Light stars in the PIFF’s closing night film, “Before You Know It” (June 16, 5 p.m., Town Hall), a family dramedy directed by Hannah Pearl Utt and written by Utt and Jen Tullock. They play sisters, Rachel (Utt) and Jackie (Tullock), who inherit from their father a struggling community theater in New York City. The young women then reunite with their long-estranged, assumed dead mother, a vain soap opera actress played by Light. Utt is scheduled to be in attendance for a post-screening discussion.
Producer and actress Jillian Bell, whose Sundance Film Festival award-winning comedy “Brittany Runs a Marathon” opens the festival (June 12, 7 p.m., Town Hall), will receive PIFF’s Next Wave Award on June 14, at noon, at the Pilgrim House where she’ll be interviewed by Vanity Fair chief film critic Richard Lawson.
The PIFF will screen Mitchell’s cult classic “Hedwig and the Angry Inch” (2001) on June 13, 9:30 p.m., at Town Hall. It was written by Cameron with composer Stephen Trask as an off-Broadway musical in 1998. For the film, Cameron reprised his starring role as the punk-rocker from East Berlin who tours the United States as she pursues the former lover/bandmate who stole her songs.
Past PIFF honorees Rob Epstein and Jeffrey Friedman will be in attendance, with two new documentaries. “Linda Ronstadt: The Sound of My Voice” (June 14 and 15, Art House) is a portrait of the singer. “State of Pride” (June 13, Waters Edge) traces the history of the LGBTQ movement during the last 50 years since Stonewall.
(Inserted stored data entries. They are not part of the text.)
First-principles data

| formula | space group | method | result |
|---|---|---|---|
| K2LiLaBr6 | No. 14 | r2SCAN+rVV10 shifted to the HSE06 gap | onset of direct absorption at 1 per μm 5.80 eV; calculated onset above band gap 0.13 eV; onset of direct absorption at 10 per μm 5.87 eV; direct absorption at 589 nm 0.00 per μm; efficiency of an ideal solar cell 0.5 μm thick by direct absorption 0.0 % |
| half-Heusler magnesium silver antimonide | - | r2SCAN+rVV10 | electrons per atom (filled shells, Ag 4d) 9.8; band centre from the Fermi level (filled shells, Ag 4d) -6.09 eV; electrons per atom (filled shells, Sb 5s) 1.8; band centre from the Fermi level (filled shells, Sb 5s) -9.97 eV; electrons per atom (filled shells, Sb 5p) 4.4; band centre from the Fermi level (filled shells, Sb 5p) -3.32 eV |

Simulation summary

| Compound | Method | Remark | Result |
|---|---|---|---|
| Co–Fe–B glass (64 at.% Co, 19 at.% Fe and 17 at.% B) | DFT-r2SCAN | a learned potential made the glass; some cells are partly ordered | harmonic cV at 100 K 0.229 kJ/(kg K); harmonic cV at 150 K 0.323 kJ/(kg K); harmonic cV at 200 K 0.378 kJ/(kg K); harmonic cV at 250 K 0.412 kJ/(kg K); harmonic cV at 300 K 0.434 kJ/(kg K); harmonic cV at 400 K 0.459 kJ/(kg K) |
| Co–Fe–B glass (61 at.% Co, 5 at.% Fe and 34 at.% B) | DFT-r2SCAN | a learned potential made the glass | harmonic cV at 100 K 0.214 kJ/(kg K); harmonic cV at 150 K 0.323 kJ/(kg K); harmonic cV at 200 K 0.397 kJ/(kg K); harmonic cV at 250 K 0.446 kJ/(kg K); harmonic cV at 300 K 0.480 kJ/(kg K); harmonic cV at 400 K 0.521 kJ/(kg K) |
| As–Te–Se glass (5 at.% As, 9 at.% Te and 86 at.% Se) | r2SCAN+rVV10 | a learned potential made the glass | harmonic cV at 500 K 0.295 kJ/(kg K); harmonic cV at 600 K 0.297 kJ/(kg K) |
| amorphous Sn65Ga29In6 oxide | r2SCAN+rVV10 | a learned potential made the glass | harmonic cV at 500 K 0.469 kJ/(kg K); harmonic cV at 600 K 0.486 kJ/(kg K) |
| Ag–Sb–Se glass (7 at.% Ag, 25 at.% Sb and 68 at.% Se) | r2SCAN+rVV10 | a learned potential made the glass | harmonic cV at 500 K 0.269 kJ/(kg K); harmonic cV at 600 K 0.270 kJ/(kg K) |
| Si-Al-O-N glass (cation ratio Si:Al = 78:22, N/(N+O) = 0.64) | r2SCAN+rVV10 | a learned potential made the glass | harmonic cV at 100 K 0.189 kJ/(kg K); harmonic cV at 150 K 0.344 kJ/(kg K); harmonic cV at 200 K 0.486 kJ/(kg K); harmonic cV at 250 K 0.609 kJ/(kg K); harmonic cV at 300 K 0.713 kJ/(kg K); harmonic cV at 400 K 0.867 kJ/(kg K) |
| Co–Nb–Fe glass (68 at.% Co, 18 at.% Nb and 14 at.% Fe) | DFT-r2SCAN | a learned potential made the glass; some cells are partly ordered | harmonic cV at 100 K 0.219 kJ/(kg K); harmonic cV at 150 K 0.291 kJ/(kg K); harmonic cV at 200 K 0.327 kJ/(kg K); harmonic cV at 250 K 0.346 kJ/(kg K); harmonic cV at 300 K 0.358 kJ/(kg K); harmonic cV at 400 K 0.370 kJ/(kg K) |
| HfYAlOx glass (Hf:Y:Al = 44:31:25) | r2SCAN+rVV10 | a learned potential made the glass | harmonic cV at 100 K 0.145 kJ/(kg K); harmonic cV at 150 K 0.220 kJ/(kg K); harmonic cV at 200 K 0.281 kJ/(kg K); harmonic cV at 250 K 0.327 kJ/(kg K); harmonic cV at 300 K 0.360 kJ/(kg K); harmonic cV at 400 K 0.404 kJ/(kg K) |
| Fe–Co–B glass (79 at.% Fe, 7 at.% Co and 14 at.% B) | DFT-r2SCAN | a learned potential made the glass; some cells are partly ordered | harmonic cV at 100 K 0.236 kJ/(kg K); harmonic cV at 150 K 0.332 kJ/(kg K); harmonic cV at 200 K 0.388 kJ/(kg K); harmonic cV at 250 K 0.421 kJ/(kg K); harmonic cV at 300 K 0.442 kJ/(kg K); harmonic cV at 400 K 0.467 kJ/(kg K) |
| amorphous Hf58La23Si14Al5 oxide | r2SCAN+rVV10 | a learned potential made the glass | harmonic cV at 500 K 0.370 kJ/(kg K); harmonic cV at 600 K 0.384 kJ/(kg K) |
| Si0.649B0.351:H glass (6 at.% H, ρ = 2.066 g/cm³) | r2SCAN+rVV10 | a learned potential made the glass | harmonic cV at 100 K 0.296 kJ/(kg K); harmonic cV at 150 K 0.486 kJ/(kg K); harmonic cV at 200 K 0.638 kJ/(kg K); harmonic cV at 250 K 0.754 kJ/(kg K); harmonic cV at 300 K 0.840 kJ/(kg K); harmonic cV at 400 K 0.955 kJ/(kg K) |
| Co–Zr–Sc–B glass (55 at.% Co, 18 at.% Zr, 5 at.% Sc and 22 at.% B) | DFT-r2SCAN | a learned potential made the glass | harmonic cV at 500 K 0.441 kJ/(kg K); harmonic cV at 600 K 0.448 kJ/(kg K) |
| NbTaHfOx glass (Nb:Ta:Hf = 45:33:22) | r2SCAN+rVV10 | a learned potential made the glass | harmonic cV at 100 K 0.150 kJ/(kg K); harmonic cV at 150 K 0.222 kJ/(kg K); harmonic cV at 200 K 0.277 kJ/(kg K); harmonic cV at 250 K 0.319 kJ/(kg K); harmonic cV at 300 K 0.351 kJ/(kg K); harmonic cV at 400 K 0.392 kJ/(kg K) |
| LaAlZrOx glass (La:Al:Zr = 53:41:6) | r2SCAN+rVV10 | a learned potential made the glass | harmonic cV at 500 K 0.491 kJ/(kg K); harmonic cV at 600 K 0.508 kJ/(kg K) |
| Ge–Te–Se glass (25 at.% Ge, 40 at.% Te and 35 at.% Se) | r2SCAN+rVV10 | a learned potential made the glass | harmonic cV at 500 K 0.253 kJ/(kg K); harmonic cV at 600 K 0.255 kJ/(kg K) |
| amorphous Ni60B40 | DFT-r2SCAN | a learned potential made the glass | harmonic cV at 100 K 0.223 kJ/(kg K); harmonic cV at 150 K 0.334 kJ/(kg K); harmonic cV at 200 K 0.411 kJ/(kg K); harmonic cV at 250 K 0.465 kJ/(kg K); harmonic cV at 300 K 0.503 kJ/(kg K); harmonic cV at 400 K 0.550 kJ/(kg K) |
| AlHfSiOx glass (Al:Hf:Si = 47:39:14) | r2SCAN+rVV10 | a learned potential made the glass | harmonic cV at 500 K 0.512 kJ/(kg K); harmonic cV at 600 K 0.536 kJ/(kg K) |
| amorphous Zn77In13Si10 oxide | r2SCAN+rVV10 | a learned potential made the glass | harmonic cV at 500 K 0.560 kJ/(kg K); harmonic cV at 600 K 0.578 kJ/(kg K) |
| amorphous Sn44In39Ga17 oxide | r2SCAN+rVV10 | a learned potential made the glass | harmonic cV at 500 K 0.446 kJ/(kg K); harmonic cV at 600 K 0.460 kJ/(kg K) |
| In-Zn-O glass (cation ratio In:Zn = 94:6) | r2SCAN+rVV10 | a learned potential made the glass | harmonic cV at 100 K 0.168 kJ/(kg K); harmonic cV at 150 K 0.242 kJ/(kg K); harmonic cV at 200 K 0.297 kJ/(kg K); harmonic cV at 250 K 0.337 kJ/(kg K); harmonic cV at 300 K 0.364 kJ/(kg K); harmonic cV at 400 K 0.398 kJ/(kg K) |
| La-Al-Hf-O-N glass (cation ratio La:Al:Hf = 50:40:10, N/(N+O) = 0.31) | r2SCAN+rVV10 | a learned potential made the glass | harmonic cV at 100 K 0.166 kJ/(kg K); harmonic cV at 150 K 0.241 kJ/(kg K); harmonic cV at 200 K 0.299 kJ/(kg K); harmonic cV at 250 K 0.342 kJ/(kg K); harmonic cV at 300 K 0.374 kJ/(kg K); harmonic cV at 400 K 0.415 kJ/(kg K) |
| Ge–Te–Se glass (49 at.% Ge, 33 at.% Te and 18 at.% Se) | r2SCAN+rVV10 | a learned potential made the glass | harmonic cV at 100 K 0.205 kJ/(kg K); harmonic cV at 150 K 0.237 kJ/(kg K); harmonic cV at 200 K 0.250 kJ/(kg K); harmonic cV at 250 K 0.257 kJ/(kg K); harmonic cV at 300 K 0.262 kJ/(kg K); harmonic cV at 400 K 0.266 kJ/(kg K) |
| TaGaHfOx glass (Ta:Ga:Hf = 72:17:11) | r2SCAN+rVV10 | a learned potential made the glass | harmonic cV at 500 K 0.362 kJ/(kg K); harmonic cV at 600 K 0.375 kJ/(kg K) |
| HfCu glass (atomic ratio Hf:Cu = 60:40) | DFT-r2SCAN | a learned potential made the glass | harmonic cV at 500 K 0.186 kJ/(kg K); harmonic cV at 600 K 0.186 kJ/(kg K) |
| Zn-In-O glass (cation ratio Zn:In = 57:43) | r2SCAN+rVV10 | a learned potential made the glass | harmonic cV at 100 K 0.199 kJ/(kg K); harmonic cV at 150 K 0.282 kJ/(kg K); harmonic cV at 200 K 0.344 kJ/(kg K); harmonic cV at 250 K 0.389 kJ/(kg K); harmonic cV at 300 K 0.420 kJ/(kg K); harmonic cV at 400 K 0.457 kJ/(kg K) |
| SiZrBOx glass (Si:Zr:B = 62:23:15) | r2SCAN+rVV10 | a learned potential made the glass; the cells have voids | harmonic cV at 500 K 0.820 kJ/(kg K); harmonic cV at 600 K 0.870 kJ/(kg K) |
| (In0.81Ga0.19)2O3 glass | r2SCAN+rVV10 | a learned potential made the glass | harmonic cV at 500 K 0.435 kJ/(kg K); harmonic cV at 600 K 0.448 kJ/(kg K) |
| TiWNbOx glass (Ti:W:Nb = 66:22:12) | r2SCAN+rVV10 | a learned potential made the glass | harmonic cV at 100 K 0.195 kJ/(kg K); harmonic cV at 150 K 0.302 kJ/(kg K); harmonic cV at 200 K 0.386 kJ/(kg K); harmonic cV at 250 K 0.449 kJ/(kg K); harmonic cV at 300 K 0.497 kJ/(kg K); harmonic cV at 400 K 0.560 kJ/(kg K) |
| amorphous B51C49 at 1.772 g/cm³ | r2SCAN+rVV10 | a learned potential made the glass | harmonic cV at 100 K 0.195 kJ/(kg K); harmonic cV at 150 K 0.396 kJ/(kg K); harmonic cV at 200 K 0.612 kJ/(kg K); harmonic cV at 250 K 0.819 kJ/(kg K); harmonic cV at 300 K 1.01 kJ/(kg K); harmonic cV at 400 K 1.31 kJ/(kg K) |
| amorphous Ge45Sb25Te30 | r2SCAN+rVV10 | a learned potential made the glass | harmonic cV at 500 K 0.243 kJ/(kg K); harmonic cV at 600 K 0.244 kJ/(kg K) |
| Co–Zr–B–P glass (82 at.% Co, 7 at.% Zr, 6 at.% B and 5 at.% P) | DFT-r2SCAN | a learned potential made the glass; some cells are partly ordered | harmonic cV at 100 K 0.230 kJ/(kg K); harmonic cV at 150 K 0.311 kJ/(kg K); harmonic cV at 200 K 0.355 kJ/(kg K); harmonic cV at 250 K 0.380 kJ/(kg K); harmonic cV at 300 K 0.396 kJ/(kg K); harmonic cV at 400 K 0.413 kJ/(kg K) |
| SiC glass (atomic ratio Si:C = 53:47, ρ = 2.259 g/cm³) | r2SCAN+rVV10 | a learned potential made the glass | harmonic cV at 100 K 0.202 kJ/(kg K); harmonic cV at 150 K 0.383 kJ/(kg K); harmonic cV at 200 K 0.544 kJ/(kg K); harmonic cV at 250 K 0.676 kJ/(kg K); harmonic cV at 300 K 0.779 kJ/(kg K); harmonic cV at 400 K 0.922 kJ/(kg K) |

| formula | symmetry | case | functional | remark | result |
|---|---|---|---|---|---|
| Mg$_{2}$CdHgTe$_{4}$ | Cm | biaxially strained by -0.75% in the (001) plane | RPBE | - | effective mass of electrons 0.11 m_e |
| ordered Ge$_{0.5}$Si$_{0.5}$O$_{2}$ | Cmmm | uniaxial strain ε = +0.5% along [100] | PBE | without LO-TO splitting | highest Γ-point phonon frequency 842 1/cm |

Calculated properties

Calculations on As1 In3 N2 (No. 119) with r²SCAN yield a lattice constant a of 3.814 Å, a lattice constant c of 15.85 Å, a density of 6.444 g/cm³ and a mean distance to the nearest neighbour of 2.270 Å. With r2SCAN+D3(BJ), we obtain for Mo1 Re1 Se8 W2 (No. 44) (+1% biaxial strain in the (010) plane) a lattice constant a of 3.316 Å, a lattice constant b of 25.95 Å, a lattice constant c of 5.787 Å, a density of 8.548 g/cm³, a mean distance to the nearest neighbour of 2.520 Å and a shortest distance from Se to its first shell of neighbours of 2.483 Å. Calculations on N4 Ti5 (No. 87) with GGA-PBEsol yield a lattice constant a of 6.643 Å, a lattice constant c of 4.215 Å, a density of 5.273 g/cm³ and a mean distance to the nearest neighbour of 2.018 Å. Experiment gives O2 S1 (Aea2) a = 6.07, b = 5.94, c = 6.14 Å (143 K, diffraction, on the paper's own axes). Experiment gives O2 S1 (phase not stated) a density of 1.928 g/cm³ (82 K). Calculations on O2 S1 (No. 41) with HSE06+D3 yield a lattice constant a of 6.099 Å, a lattice constant b of 5.955 Å, a lattice constant c of 6.274 Å, a density of 1.867 g/cm³, a mean distance to the nearest neighbour of 1.423 Å and a shortest distance from S to its first shell of neighbours of 1.423 Å. Calculations on C1 Ge5 Si10 (No. 156) (+2% biaxial strain in the (0001) plane) with r²SCAN yield a lattice constant a of 3.879 Å, a lattice constant c of 25.05 Å, a density of 3.337 g/cm³, a mean distance to the nearest neighbour of 2.319 Å, a shortest distance from Si to its first shell of neighbours of 1.926 Å and a longest distance from Si to its first shell of neighbours of 2.424 Å. With GGA-PBEsol, we obtain for Mn1 Na2 Se4 Sn1 (No. 82) (-1.2% uniaxial strain along [001]) a lattice constant a of 6.856 Å, a lattice constant c of 9.527 Å, a density of 3.971 g/cm³, a mean distance to the nearest neighbour of 2.590 Å, a shortest distance from Se to its first shell of neighbours of 2.464 Å and a longest distance from Se to its first shell of neighbours of 2.993 Å. Calculations on ordered Al0.625Ga0.375P0.5As0.5 (No. 8) with r²SCAN yield a lattice constant a of 13.64 Å, a lattice constant b of 7.874 Å, a lattice constant c of 8.013 Å, a density of 3.598 g/cm³, a mean distance to the nearest neighbour of 2.365 Å and a β of the conventional cell of 124.6 °. Calculations on C4 Nb2 Si1 Zr1 (No. 160) with r²SCAN yield a lattice constant a of 3.151 Å, a lattice constant c of 30.74 Å, a density of 6.656 g/cm³ and a mean distance to the nearest neighbour of 2.183 Å. With GGA-PBEsol, we obtain for Fe3Co3Ni4 (P3m1) a lattice constant a of 2.459 Å, a lattice constant c of 20.23 Å, a density of 9.079 g/cm³ and a mean distance to the nearest neighbour of 2.448 Å. Experimentally, RbPaF6 (Cmme) has a = 8.048, b = 12.025, c = 5.861 Å (X-ray diffraction, on the paper's own axes). With r2SCAN+D3(BJ), we obtain for RbPaF6 (Cmme) (at 7.5 GPa) a lattice constant a of 7.608 Å, a lattice constant b of 9.489 Å, a lattice constant c of 6.535 Å, a density of 6.061 g/cm³, a mean distance to the nearest neighbour of 2.216 Å and a shortest distance from F to its first shell of neighbours of 2.095 Å. With r²SCAN, we obtain for Al1 Cu2 Pd1 (No. 123) a lattice constant a of 3.652 Å, a lattice constant c of 3.874 Å, a density of 8.371 g/cm³ and a mean distance to the nearest neighbour of 2.582 Å. With HSE, we obtain for ordered Ga0.2In0.6Al0.2N (No. 160) (-2.25% uniaxial strain along [11-20]) a lattice constant a of 3.369 Å, a lattice constant c of 41.73 Å, a density of 6.309 g/cm³, a mean distance to the nearest neighbour of 2.010 Å, a shortest distance from Ga to its first shell of neighbours of 1.919 Å and a longest distance from Ga to its first shell of neighbours of 2.044 Å. With r²SCAN, we obtain for As1 Au1 Ca1 (No. 187) a lattice constant a of 4.363 Å, a lattice constant c of 4.147 Å, a density of 7.577 g/cm³, a mean distance to the nearest neighbour of 2.767 Å and a shortest distance from Au to another atom of 2.519 Å. Calculations on F3 P1 (No. 173) (at 2 GPa) with rev-vdW-DF2 yield a lattice constant a of 5.430 Å, a lattice constant c of 4.607 Å, a density of 2.484 g/cm³, a mean distance to the nearest neighbour of 1.610 Å, a shortest distance from P to its first shell of neighbours of 1.610 Å and a longest distance from P to its first shell of neighbours of 1.610 Å. Experimentally, SrAl2O4 (P21) has a = 8.447, b = 8.816, c = 5.163 Å (diffraction, on the paper's own axes). With r²SCAN, we obtain for alpha-SrAl2O4 (-0.5% biaxial strain in the (100) plane) a lattice constant a of 5.188 Å, a lattice constant b of 8.769 Å, a lattice constant c of 8.410 Å, a density of 3.576 g/cm³, a mean distance to the nearest neighbour of 1.860 Å and a shortest distance from O to its first shell of neighbours of 1.743 Å. Calculations on Nb5 Ta2 (No. 12) with r²SCAN yield a lattice constant a of 9.887 Å, a lattice constant b of 4.678 Å, a lattice constant c of 5.478 Å, a density of 10.89 g/cm³, a mean distance to the nearest neighbour of 2.826 Å and a β of the conventional cell of 95.69 °. With r2SCAN+rVV10, we obtain for Mo3 Nb1 S1 Se7 (No. 156) (+0.8% biaxial strain in the (0001) plane) a lattice constant a of 3.354 Å, a lattice constant c of 25.79 Å, a density of 6.381 g/cm³, a mean distance to the nearest neighbour of 2.532 Å, a shortest distance from Nb to its first shell of neighbours of 2.576 Å and a longest distance from Nb to its first shell of neighbours of 2.578 Å. Calculations on Co1 Fe5 Ga2 (No. 55) (-0.5% uniaxial strain along [100]) with GGA-PBEsol yield a lattice constant a of 5.068 Å, a lattice constant b of 10.17 Å, a lattice constant c of 3.592 Å, a density of 8.570 g/cm³, a mean distance to the nearest neighbour of 2.507 Å and a shortest distance from Fe to its first shell of neighbours of 2.511 Å. With HSE06+D3, we obtain for ZrSnPtSe6 (P3m1) a lattice constant a of 3.757 Å, a lattice constant c of 18.02 Å, a density of 6.625 g/cm³, a mean distance to the nearest neighbour of 2.624 Å, a shortest distance from Se to its first shell of neighbours of 2.508 Å and a longest distance from Se to its first shell of neighbours of 2.685 Å. Calculations on Cs3SO4F (P-43m) with HSE yield a lattice constant a of 5.965 Å, a density of 4.021 g/cm³ and a mean distance to the nearest neighbour of 2.145 Å. Experimentally, unstrained ScVO4 (I41/amd) has a = 6.777, c = 6.134 Å (X-ray powder diffraction) and a density of 3600 kg/m³. With HSE, we obtain for zircon ScVO4 (+3% biaxial strain in the (001) plane) a lattice constant a of 6.992 Å, a lattice constant c of 5.999 Å, a density of 3.621 g/cm³, a mean distance to the nearest neighbour of 1.787 Å, a shortest distance from V to its first shell of neighbours of 1.700 Å and a longest distance from V to its first shell of neighbours of 1.700 Å. Measurements on C14H14N4O6 (P-1) find a = 3.671, b = 7.603, c = 12.478 Å (single crystal, 100 K, single-crystal X-ray diffraction, on the paper's own axes). With r2SCAN+D3(BJ), we obtain for C14H14N4O6 (No. 2) (remark: doubtful: two programs disagree under rVV10) a lattice constant a of 3.637 Å and a longest distance from H to its first shell of neighbours of 1.118 Å. With r²SCAN, we obtain for As4 B2 In3 Sb1 (No. 44) a lattice constant a of 3.890 Å, a lattice constant b of 3.973 Å, a lattice constant c of 29.85 Å, a density of 5.669 g/cm³, a mean distance to the nearest neighbour of 2.388 Å and a shortest distance from In to its first shell of neighbours of 2.574 Å. Calculations on C6H8Al2O4 (No. 2) (+1% uniaxial strain along [001]) with rVV10 yield a lattice constant a of 4.976 Å, a lattice constant b of 5.064 Å, a lattice constant c of 8.326 Å, a density of 1.671 g/cm³, a mean distance to the nearest neighbour of 1.156 Å and a shortest distance from H to its first shell of neighbours of 0.980 Å. Experimentally, MnPd2Sn (Fm-3m) has a = 6.383 Å (polycrystal, X-ray diffraction). Calculations on Heusler MnPd2Sn with r²SCAN yield a lattice constant a of 6.396 Å, a density of 9.812 g/cm³ and a mean distance to the nearest neighbour of 2.769 Å. In experiments on AuSn4 (Ccce), a = 6.547, b = 11.757, c = 6.496 Å (X-ray diffraction, on the paper's own axes). In experiments on AuSn4 (η, PtSn4 type, Aea2), the density is 9.2 g/cm³. Calculations on eta-AuSn4 (Ccce) (started as Ccce) with r²SCAN yield a lattice constant a of 6.492 Å, a lattice constant b of 12.04 Å, a lattice constant c of 6.535 Å, a density of 8.737 g/cm³, a mean distance to the nearest neighbour of 2.893 Å and a shortest distance from Au to another atom of 2.893 Å. With r2SCAN+D3(BJ), we obtain for ordered In0.125Ga0.875Te0.25Se0.75 (No. 156) (at 6 GPa) a lattice constant a of 3.737 Å, a lattice constant c of 30.79 Å, a density of 5.939 g/cm³, a mean distance to the nearest neighbour of 2.443 Å, a shortest distance from Te to its first shell of neighbours of 2.557 Å and a longest distance from Te to its first shell of neighbours of 2.717 Å. With r²SCAN, we obtain for Co2 Cu3 In5 (No. 156) (at 8 GPa) a lattice constant a of 2.991 Å, a lattice constant c of 21.03 Å, a density of 8.997 g/cm³, a mean distance to the nearest neighbour of 2.606 Å, a shortest distance from Cu to its first shell of neighbours of 2.411 Å and a longest distance from Cu to its first shell of neighbours of 2.672 Å. With rev-vdW-DF2, we obtain for Cr1 P1 Te3 (No. 12) (-1% biaxial strain in the (001) plane) a lattice constant a of 6.794 Å, a lattice constant b of 11.61 Å, a lattice constant c of 7.135 Å, a density of 5.798 g/cm³, a mean distance to the nearest neighbour of 2.561 Å and a shortest distance from Cr to its first shell of neighbours of 2.706 Å. Measurements on unstrained MoC (hexagonal, P-6m2) find a = 2.901, c = 2.786 Å (diffraction database reference). Measurements on unstrained MoC (γ, hexagonal, P-6m2) find a density of 8.7 g/cm³. With r²SCAN, we obtain for γ-MoC (No. 187) (+1.5% biaxial strain in the (0001) plane) a lattice constant a of 2.954 Å, a lattice constant c of 2.802 Å, a density of 8.465 g/cm³, a mean distance to the nearest neighbour of 2.207 Å, a shortest distance from Mo to its first shell of neighbours of 2.207 Å and a longest distance from Mo to its first shell of neighbours of 2.207 Å. With r²SCAN, we obtain for In3Ga2Sb5 (I-4m2) a lattice constant a of 4.517 Å, a lattice constant c of 32.00 Å, a density of 5.559 g/cm³, a mean distance to the nearest neighbour of 2.744 Å, a shortest distance from In to its first shell of neighbours of 2.815 Å and a longest distance from In to its first shell of neighbours of 2.821 Å. With r²SCAN, we obtain for Pb5Sn2Te7 (Immm) (Immm order with 48% unlike pairs) a lattice constant a of 4.589 Å, a lattice constant b of 6.490 Å, a lattice constant c of 32.14 Å, a density of 7.518 g/cm³ and a mean distance to the nearest neighbour of 3.225 Å.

Epstein and Friedman will discuss LGBTQ history and their films, which include the Oscar winners “The Times of Harvey Milk” (1984) and “Common Threads: Stories From the Quilt” (1989) June 16, 10:30 a.m., at Waters Edge.
Film buffs won’t want to miss “Making Montgomery Clift” (June 13, Art House; June 15, Waters Edge), a documentary about the star of such classics as “A Place in the Sun” (1951) and “From Here to Eternity” (1953). Clift, who died in 1966, at 45, was relatively out at a time when Hollywood was deeply closeted. Directed by Hillary Demmon and Clift’s nephew, Robert Clift, and rich with home movies, recordings and interviews, the film examines how two popular Clift biographies painted an inaccurate picture of the actor as tortured by his homosexuality.
Also of interest to cinephiles is “What She Said: The Art of Pauline Kael” (June 14 and 16, Waters Edge), director Rob Garver’s profile of the pioneering film critic for The New Yorker and her ongoing influence.
Belmont World Film observes World Refugee Month in June with three timely international films that screen Mondays at 7:30 p.m. at the West Newton Cinema, followed by discussions with experts. “Los Silencios” (June 10), from Brazilian writer-director Beatriz Seigner, centers on a family that flees rampant violence in Colombia and arrives on the small Isla de La Fantasia, where Brazil, Colombia, and Peru meet. There they struggle to survive among other refugees.
Swiss director Markus Imhoof’s “Eldorado” (June 17) draws parallels between the plight of refugees and migrants in Europe today with his family’s own experience sheltering an Italian refugee girl during World War II. The film was Switzerland’s Oscar submission for best foreign language film and won the Amnesty International Film Prize at the Berlin Film Festival. It screens with the Oscar-nominated short documentary “Lifeboat,” directed by Skye Fitzgerald, about volunteers with the German nonprofit Sea-Watch who rescue North African migrants attempting to make it across the Mediterranean. The US premiere of “To the Four Winds” (June 24) is director Michel Toesca’s documentary about the French farmer-turned-activist Cédric Herrou who assists migrants — most of them Sudanese or Eritrean and many of them women and children — cross the border from Italy into France.